Printing nylon successfully requires high extrusion temperatures (typically 240°C–280°C), a heated print bed, and controlled ambient temperatures (so long as not printing with Polymaker nylons). Nylon’s natural hygroscopicity causes moisture absorption, which can create steam pockets during extrusion, leading to surface pitting and weak layer adhesion. Filament should always be kept dry, ideally in a sealed container or a filament dryer. Warping is another major difficulty, as nylon contracts strongly during cooling.

To address warping, Polymaker has developed Warp Free Technology, which optimizes the material formulation to relieve internal stress during cooling. This allows larger nylon parts to be printed on open-frame printers with reduced risk of curling or layer separation.

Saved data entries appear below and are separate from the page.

formula & symmetry & system & method & remark & result \\
\hline
a polycrystalline hcp Ru interconnect line with a 1 nm nonconducting liner & - & trench twice as deep as wide, 295 K, diffuse walls, grain length a third of the conductor's width & PBEsol + a Boltzmann-Landauer line model & not checked against measurements; some of the line model's inputs missed their lab checks; the grain boundaries' resistance may not be converged & resistance per length, 12 nm wide trench 1350 Ω/μm \\
gaseous MgH(vinyl) & - & name: hydrido(vinyl)magnesium & binary-encounter-Bethe (BEB) theory on Hartree-Fock orbitals with an ωB97M-V threshold & not checked against measurements & ⟨σ_ion v⟩ for Maxwellian electrons at kT_e = 2 eV 4.4e-16 m³/s; ⟨σ_ion v⟩ for Maxwellian electrons at kT_e = 3 eV 3.1e-15 m³/s; ⟨σ_ion v⟩ for Maxwellian electrons at kT_e = 5 eV 1.7e-14 m³/s; ⟨σ_ion v⟩ for Maxwellian electrons at kT_e = 10 eV 7.4e-14 m³/s \\
dissociation of adsorbed CNH to adsorbed NH and C on the Si termination of IrSi(011) (cell with b < a < c) & - & - & RPBE//rev-vdW-DF2 & - & intrinsic activation energy of the surface step, from the adsorbed reactant 2.34 eV \\
isolated neutral C–In atom pair & - & lowest-energy electronic solution found, vs. two non-interacting atoms & scalar-relativistic ωB97M-V & not checked against measurements & E_int at R = 1.6 Å 1.544 eV; E_int at R = 1.8 Å -1.403 eV; E_int at R = 2 Å -2.524 eV \\
the gas-phase protolysis SiH(CH3)3 + N2H4 → SiH(CH3)2(NHNH2) + CH4 & - & - & PW6B95-D3(BJ)//ωB97X-D3(BJ) & - & enthalpy change of the reaction at 298 K -59.7 kJ mol⁻¹ \\
TiCl4 on 4H-polytype SiC(000-1) whose top C atoms each carry one H & - & undissociated, 1.02 molecules/nm² & r2SCAN+rVV10 & not checked against measurements; the gap nearly closes, so it's sensitive to the cell and method & adsorption energy E_ads (negative = exothermic) -0.39 eV \\
monoclinic HfO2 & P21/c & interstitial Au, charge +2, spin 1/2, about Ci symmetry, nucleus: O with 3 Hf at 2.02 to 2.12 Å, 4.69 Å from the atom with the most spin, mean of 2 alike & HSE06 & this charge is never the stable one & isotropic part of the ¹⁷O hyperfine tensor -1.63 MHz; ¹⁷O dipolar hyperfine coupling T (A∥ = a_iso + 2T) -0.88 MHz; e²qQ/h for ¹⁷O -0.85 MHz; electric field gradient asymmetry parameter 0.64; net spin within the atom's Voronoi cell 0.005 electrons; p-orbital spin population in the atom's PAW sphere 0.004 electrons \\
corundum (Al2O3) & - & C_{Al} center, charge +1, C3 symmetry, local vibrational mode: the 2nd highest of 2, mostly of atoms other than the defect's C & PBEsol at r2SCAN's lattice & its lab check passed, but had no case like this & harmonic wavenumber ν̃ 1030 cm⁻¹ \\
amorphous mixed oxide of indium, gallium and zinc in the atomic proportions 1:3:2 & - & Ga atom (neighbours O at 1.82, 1.86, 1.89 and 2.00 Å; nearest metal Ga at 2.84 Å; 1.82 Å from the defect) at an O vacancy (charge +1; the missing O was bonded to 2 Ga and 1 Zn; nearest metals Ga at 1.7 Å, Ga at 1.8 Å, Zn at 2.0 Å, Ga at 2.7 Å and Zn at 3.4 Å) & r2SCAN & not checked against measurements; a learned potential made the glass; this method's Ga and In couplings were 30 to 70% too small in two measured radicals; the isotropic part lacks core polarization; this form is never the stable one in HSE06 & isotropic hyperfine coupling a_iso of gallium-69 73.7 MHz; principal value of A(⁶⁹Ga) with the smallest magnitude 61.9 MHz; intermediate-magnitude ⁶⁹Ga A-tensor principal component 64.5 MHz; largest-magnitude principal value of the ⁶⁹Ga hyperfine tensor 94.8 MHz \\
N at a subsurface interstitial site of W(110) & - & 3 N* per cell, areal density 5.3 nm⁻², weakest-binding one moved to its minimum-energy site in the first 2.15 Å under the surface, other N* staying adsorbed & RPBE on rescaled rev-vdW-DF2 geometries & the same calculation in rev-vdW-DF2 missed its lab check on pure metals & energy relative to the adsorbed state N* 2.02 eV \\
Ni-Al compound NiAl & Pm-3m & isolated 3.06 nm thick (111) slab, thickness 37 atomic layers, two Al-terminated surfaces, T = 300 K, I ∥ [10-1], resolved by atomic-sphere weights & r2SCAN & - & relative contribution of atomic layer 13 from the top (aluminum) to the ballistic conductance 0.5 %; relative contribution of atomic layer 14 from the top (nickel) to the ballistic conductance 5.1 %; relative contribution of atomic layer 15 from the top (aluminum) to the ballistic conductance 0.5 %; relative contribution of atomic layer 16 from the top (nickel) to the ballistic conductance 4.9 %; relative contribution of atomic layer 17 from the top (aluminum) to the ballistic conductance 0.5 %; relative contribution of atomic layer 18 from the top (nickel) to the ballistic conductance 5.4 % \\
a single Al adatom on Ti(0001) & - & - & r2SCAN+rVV10 & this method missed its lab check on metal adatoms & E_ads (vs. isolated atom, negative = bound) -3.688 eV \\
gaseous TiF2(NH2) & - & name: amidodifluorotitanium & PBE0-D3(BJ)//ωB97X-D3(BJ) & not checked against measurements & vertical ionization energy 8.41 eV; adiabatic IP 8.12 eV; vertical electron affinity 0.24 eV \\
a-In-Ga-O (cation ratio In:Ga = 1:1) & - & In atom (bonded to 5 O; 3.76 Å from the defect) at an O vacancy (charge 0; the missing O was bonded to 1 In and 2 Ga; nearest metals Ga at 1.4 Å, Ga at 1.6 Å, In at 2.6 Å, In at 3.8 Å and In at 3.9 Å) & HSE06 on r2SCAN geometries & such values missed their lab check, which had only other elements; a learned potential made the glass; the sign means little, as η is near 1 & ¹¹⁵In NQCC (C_Q) 178 MHz \\
Si & - & B_{Si}–Fe_{i}, charge +1, spin 2, about Cs symmetry, nucleus: Si with 1 B at 2.17 Å, 3 Si at 2.37 to 2.47 Å and 1 Fe at 2.54 Å, 2.54 Å from the atom with the most spin, mean of 2 alike & PBEsol on HSE06 geometries & - & net spin within the atom's Voronoi cell 0.042 electrons \\
gaseous Zn(C10H20N3S2)2 (C10H20N3S2 has SMILES CCN(CC)C(=S)N=C([S-])N(CC)CC) & - & from the crystal with space group P21/c, 4 formula units per primitive cell & rev-vdW-DF2 & - & electric dipole moment 2.81 D; average Zn-S bond distance 2.326 Å \\
Au single atom on a free-standing 1H-TaS2 monolayer with a single O-for-S substitution in the top S layer & - & landing site for approach from below & rev-vdW-DF2 & - & atoms-in-molecules (AIM) charge on Au 0.22 e; Hirshfeld spin moment of Au 0.00 μB; net spin magnetization 0 μB; shortest Au–S interatomic distance 2.46 Å; shortest Au–Ta interatomic distance 2.96 Å \\
gaseous CoF2(NH2) & - & name: amidodifluorocobalt & r2SCAN-D4//ωB97X-D3(BJ) & not checked against measurements; a structure keeps a stray imaginary mode & adiabatic electron affinity (AEA) 2.25 eV \\
bilayer of PtSSe (S-Pt-Se from the bottom) on H-MoTe2 in AbA BcA stacking & - & site order bottom to top, uppercase = anion, coherently strained layers & r2SCAN+rVV10 & not checked against measurements & vacuum-aligned VBM at K (upper-side vacuum) -4.844 eV; share of the VBM partial charge density in layer 1 from the bottom 100 %; share of the VBM partial charge density in layer 2 from the bottom 0.00 %; E_C − E_vac,top at 0.77 of the Γ→K path -4.173 eV; CBM weight on layer 1 from the bottom 9 %; CBM weight on layer 2 from the bottom 91 % \\
amorphous InGaZnO4 & - & Zn atom (bonded to 4 O; 3.34 Å from the defect) at an O vacancy holding one H (charge +1; as H on metal; the missing O was bonded to 3 In and 1 Zn; nearest metals Zn at 1.8 Å, In at 2.2 Å, In at 2.3 Å, In at 2.5 Å and Zn at 3.0 Å) & LAK on r2SCAN geometries & such values missed their lab check; a learned potential made the glass & ⁶⁷Zn quadrupolar coupling constant C_Q -13.8 MHz \\
β-Si3N4(0001) surface with 6.0 OH and 6.0 NH groups per nm² & - & etch step (*N)2(*NH)SiF + HF(g) + H2O(g) → (*N)(*NH)SiF2 + *NH + H2O(g) (HF breaking the Si-N back bond (to *N), with H2O as the proton's relay), 1.50 nm² supercell & transition-state theory on ωB97M-V//r2SCAN+rVV10 with a CCSD(T) cluster correction & r2SCAN+rVV10 missed its lab check on barriers; the surface is metastable, as it has a lower form & lg(k/s⁻¹) at 25 °C, reactant already adsorbed -12.1; lg(k/s⁻¹) at 250 °C, reactant already adsorbed -2.1; lg(k/s⁻¹) at 600 °C, reactant already adsorbed 3.1 \\
Ge–Si oxidation by HO2⁻(aq) in SiGe modeled as the Ge(OH)3-SiH3 cluster & - & 3 additional explicit water molecules, 1 M etchant, stepwise oxidation, alternative to the lowest pathway found & ωB97M-V/SMD//B3LYP-D4 & this method missed its lab check; ωB97M-V's barriers for Ge and SiGe are far above those from measured etch rates & Gibbs free energy barrier at 25 °C (largest rise from the reactants or any preceding minimum) 82.2 kJ mol⁻¹ \\
gas-phase dissociative electron attachment e⁻ + Nb(NtBu)F2 → Nb(NtBu)F + F⁻ & - & - & r2SCAN-D4//ωB97X-D3(BJ) & not checked against measurements & 0 K thermochemical limit for the reaction 3.16 eV \\
clean TiN(100) & - & tetrakis(dimethylamido)molybdenum adsorbed on a full inhibitor layer of bis(dimethylamino)dimethylsilane (bound by SiMe2(NMe2)2 → SiC4H12N* + C2H6N*; 1.1 per nm²), less one molecule per cell,, surface cell area 1.78 nm² & transition-state theory on r2SCAN+rVV10 & not checked against measurements; with estimated vibrations & Arrhenius E_a for molecular desorption at 250 °C 3.20 eV; log10 of the attempt frequency for molecular desorption in s⁻¹ at 250 °C 23.7; log10 k_des (k_des in s⁻¹) for desorption of the intact molecule at 150 °C -14.4; log10 k_des (k_des in s⁻¹) for desorption of the intact molecule at 250 °C -7.1; log10 k_des (k_des in s⁻¹) for desorption of the intact molecule at 350 °C -2.2 \\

Effects of Annealing and Moisture

Annealing nylon parts enhances their crystallization, increasing structural strength, stiffness, and heat resistance. Fully crystallized parts perform better under load and at elevated temperatures. Over time, however, when parts absorb moisture, the polymer chains become more mobile, resulting in higher ductility and impact resistance but less rigidity. This tradeoff makes nylon applications adaptable for parts requiring toughness and slight flexibility.

Summary

Each nylon type brings a different balance between ease of printing, mechanical performance, and environmental stability. PA6 and PA66 provide high rigidity and heat performance at the cost of more challenging print behavior, while PA12 and PA612 are more forgiving and moisture-resistant. Reinforced nylons further address warping and mechanical limits. With proper drying, temperature management, and the use of advanced formulations like Warp Free Technology, nylon remains one of the most capable materials for producing durable, functional parts in FDM 3D printing.